In his blog post, Read Obama’s Lips, Washington Post cartoonist and critic Michael Cavna, says “For every Steve Benson or Mike Luckovich who is zeroing in on a swell, spot-on Obama, there seems to be a cartoonist who invokes ‘caricature’ in the most grotesque sense of the word.
So, do we (and the Toronto Star) read too much into this? Are too many cartoonists not subtly skilled enough to draw a deft caricature of our first African American president? I seriously doubt that’s it. When you truly study art, you delve deeply into all shapes and sizes and learn to “see” — and learn to see skin not as one single hue, but often as more than a dozen hues (subtle reds, flecks of green, etc.). Of course, perhaps a few cartoonists aren’t looking deeply enough at Obama.
Yet even the most highly trained comic artists are quite fallible. As Comic Riffs contributor David Betancourt says of one comic giant: “Drawing large lips on an African American is a huge debate — I couldn’t read any of Will Eisner’s original ‘Spirit’ strips because I couldn’t stand the site of the way he drew [grotesquely caricatured] Ebony Ivory.”
Nate Kreuter, who writes the Viz blog, says many cartoonists are emphasizing Obama’s height and skinniness, and avoiding racial overtones, but not everybody.

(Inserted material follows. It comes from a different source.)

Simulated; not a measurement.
{"formula": "NbPd2", "space_group": "Immm", "property": "surface energy and work function", "of": {"face": "(0 0 1)", "termination": "Pd, with Nb at 1.40 Å beneath it as cut"}, "method": {"name": "r²SCAN on a slab", "program": "dft", "known_error": "In our r²SCAN tests, work functions were 0.2 eV too low on average and up to 0.7 (37 faces of 16 crystals), and five elements' mean surface energies within 21% of measurement; compounds' are untested."}, "notes": ["The surface stress is rough: in our test on one face of a metal, it went from 0.8 to 1.9 N/m with the mesh and the thickness.", "The cut breaks 36.0 Pd–Pd (2.80 Å) and 18.0 Nb–Pd (2.81 Å) bonds per nm², for the two new faces together.", "The slab is bare and stoichiometric. A learned potential (PET-OMat) chose its cut and starting positions, from which r²SCAN relaxed it. A reconstruction may have been missed, and no other thickness was tried."], "values": {"surface_energy_J_per_m2": 2.13, "work_function_eV": 4.74, "tensile_surface_stress_averaged_over_directions_N_per_m": 2.3, "outer_atoms_move_out_from_slab_middle_A": {"Pd": -0.05}}, "structure": {"cell": {"a": 2.827, "b": 3.93, "c": 8.41}, "sites": [["Nb", "2a", 0, 0, 0], ["Pd", "4i", 0, 0, 0.3336]], "relaxed_in": "r²SCAN", "starting_structure": "a calculated one from the Materials Project", "slab": {"atoms": 12, "thickness_A": 16.8, "surface_cell": {"a": 2.83, "b": 3.93, "gamma": 90.0}}}, "ground_state": {"method": "r²SCAN", "program": "dft", "energy_above_hull_meV_per_atom": 0, "magnetic_order": "none"}, "run_times": {"this_property": ["The learned potential PET-OMat, first guess at the structure, which DFT may not use (3 atoms): 15 s on 4 vCPUs (AMD EPYC).", "The learned potential PET-OMat, screening and relaxations of candidate slabs, 3 runs (at most 112 atoms): from 18 s (1 face) to 48 s (13 faces) on 16 vCPUs, summing to 85 s.", "r²SCAN relaxation in a fixed cell, 3 runs (cell with vacuum): from 29 s (12 atoms, 130 k-points, 4 steps) to 70 s (21 atoms, 64 k-points, 3 steps) on 16 vCPUs, summing to 2.2 min.", "r²SCAN single point, 3 runs (cell with vacuum): from 27 s (12 atoms, 280 k-points) to 58 s (12 atoms, 240 k-points) on 16 vCPUs (Intel Xeon), summing to 2.1 min.", "r²SCAN single point, 3 runs (3 atoms): from 33 s (4,176 k-points) to 55 s (4,560 k-points) on 4 vCPUs (AMD EPYC), summing to 2.3 min.", "Together these used 1.7 vCPU-hours.", "These runs were for 3 cuts of its faces together."]}}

Daryl Cagle, a cartoonist for MSNBC.com, figures the issue to get stickier over time:
The cartoon version of Obama will continue to evolve quickly. If we ever actually see him smoking a cigarette, he will always be smoking in cartoons. Obama may turn different colors, and he’ll grow or shrink with his performance. Obama’s ears will keep growing no matter what he does. As Obama’s honeymoon passes and the caricatures become more severe, I expect the complaints about racism in the cartoons will also grow more severe.
He probably won’t have to wait long. In an Associated Press story on the subject today, Mike Lester of the Rome News in Georgia didn’t shrink from a poke in the eye.
Lester…said that when he was growing up, “if we didn’t make fun of you, we didn’t like you.”
Perhaps race relations would improve, Lester said, if black people lightened up a bit: “They’re not too good (at being) made fun of. We can all take a joke.